Collective Rights bleg:

Thanks to District of Columbia v. Heller, we now have unanimous agreement that the "collective rights" theory of the Second Amendment is incorrect. All nine Justices agreed that the Second Amendment guarantees an individual right; the Justices simply disagreed about the scope of the individual right. Nothing in the dissent claims that there is now, or even has been, a scintilla of evidence from the Founding Era, or from Supreme Court precedent, in support of the "collective right."

Justice Stevens' dissent complained that the majority in Heller was upsetting the reliance interest of hundreds of judges, as well as legislators and members of the public regarding what Stevens claimed to be the settled interpretation of the Second Amendment.
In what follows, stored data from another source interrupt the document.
DFT results

crystal, space group, system, method, remark, result
monoclinic HfO2, -, "interstitial Co, charge 0, spin 1/2, about C1 symmetry, nucleus: O with 1 Co at 1.98 Å and 4 Hf at 2.17 to 2.32 Å, 1.98 Å from the atom with the most spin", PBEsol on HSE06 geometries, -, "isotropic ¹⁷O hyperfine constant A_iso -9.28 MHz; oxygen-17 anisotropic hyperfine constant b, defined by A∥ = a + 2b 0.46 MHz; ¹⁷O quadrupolar coupling constant C_Q -2.83 MHz; integrated spin magnetization in the atom's Voronoi volume -0.001 electrons"
alpha-quartz SiO2, P3221, "defect pair of As incorporated on the Si sublattice and P incorporated on the Si sublattice, charge -1, spin 1/2, about C1 symmetry, nucleus: O with 1 P at 1.45 Å, 2.76 Å from the atom with the most spin", HSE06, this charge is never the stable one, "isotropic ¹⁷O hyperfine constant A_iso -50.4 MHz; oxygen-17 anisotropic hyperfine constant b, defined by A∥ = a + 2b -2.97 MHz; ¹⁷O quadrupolar coupling constant C_Q -4.25 MHz; EFG asymmetry (V_xx − V_yy)/V_zz 0.21; integrated spin magnetization in the atom's Voronoi volume 0.045 electrons; PAW-sphere s spin population of the atom 0.005 electrons"
ordered Hf0.5Zr0.5O2, Pc, "Cu incorporated on the Hf sublattice, polar orthorhombic phase, Hf and Zr in alternate (001) planes, charge -1, spin 1, about C1 symmetry, nucleus: O with 2 Zr at 2.07 to 2.17 Å and 1 Hf at 2.15 Å, 2.44 Å from the atom with the most spin", DD-PBE0 on HSE06 geometries, -, "isotropic ¹⁷O hyperfine constant A_iso -6.14 MHz; oxygen-17 anisotropic hyperfine constant b, defined by A∥ = a + 2b -3.91 MHz; ¹⁷O quadrupolar coupling constant C_Q -1.69 MHz; integrated spin magnetization in the atom's Voronoi volume 0.044 electrons"
InGaZnO4, P2/m, "defect pair of Al incorporated on the Zn sublattice and an In-site vacancy, Ga and Zn ordered in rows, charge -1, spin 1/2, on the In site with 6 O at a mean 2.19 Å, about Cs symmetry, nucleus: O with 1 Zn at 2.02 Å and 2 In at 2.22 to 2.23 Å, with the most spin", r2SCAN on HSE06 geometries, in a test radical the isotropic part was over 25% off the all-electron value, "isotropic ¹⁷O hyperfine constant A_iso -94.6 MHz; oxygen-17 anisotropic hyperfine constant b, defined by A∥ = a + 2b -118 MHz"
wurtzite GaN, -, "defect pair of O incorporated on the N sublattice and a Ga-site vacancy, charge +1, spin 3/2, about Cs symmetry, nucleus: O with 3 Ga at 1.91 to 1.92 Å, part of the defect, 3.57 Å from the atom with the most spin", PBEsol on HSE06 geometries, a state with opposed spins is lower; the ground state is unsure, "isotropic ¹⁷O hyperfine constant A_iso -0.17 MHz; oxygen-17 anisotropic hyperfine constant b, defined by A∥ = a + 2b -1.15 MHz; ¹⁷O quadrupolar coupling constant C_Q 4.98 MHz; integrated spin magnetization in the atom's Voronoi volume 0.024 electrons"
alpha-Al2O3, R-3c, "Si on Al's site, charge 0, spin 1/2, about C3 symmetry, nucleus: O with 1 Si at 1.73 Å and 3 Al at 1.88 to 2.10 Å, 1.73 Å from the atom with the most spin, mean of 3 alike", PBEsol on HSE06 geometries, this charge is never the stable one, "isotropic ¹⁷O hyperfine constant A_iso -104 MHz; oxygen-17 anisotropic hyperfine constant b, defined by A∥ = a + 2b -6.92 MHz; integrated spin magnetization in the atom's Voronoi volume 0.050 electrons"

However, many of the lower court judges and other persons who rejected the Standard Model of the Second Amendment did so by adopting the "collective right" theory. Because the Heller majority and dissent agreed that there was no reasonable basis for the "collective right" theory, I suggest that the reliance interests of "collective rights" believers deserved no consideration by the Supreme Court. In contrast, if one believes Justice Stevens' claim that the Supreme Court had always (until Heller) used the "narrow" individual right theory (the right is only individuals in state militias), then Justice Stevens would have at least raised a plausible issue regarding the reliance interests of "narrow" individual rights believers.

I would like to create a consolidated list of all judicial decisions which adopted the "collective rights" theory. It would be nice to supplement the list with statements from legislators, journalists, academics, etc., claiming that "collective rights" is the only valid meaning of the Second Amendment. So I encourage commenters to supply as many citations as they would like. It would be ideal if the citations followed conventional Bluebook format, and included a brief parenthetical quote from the source.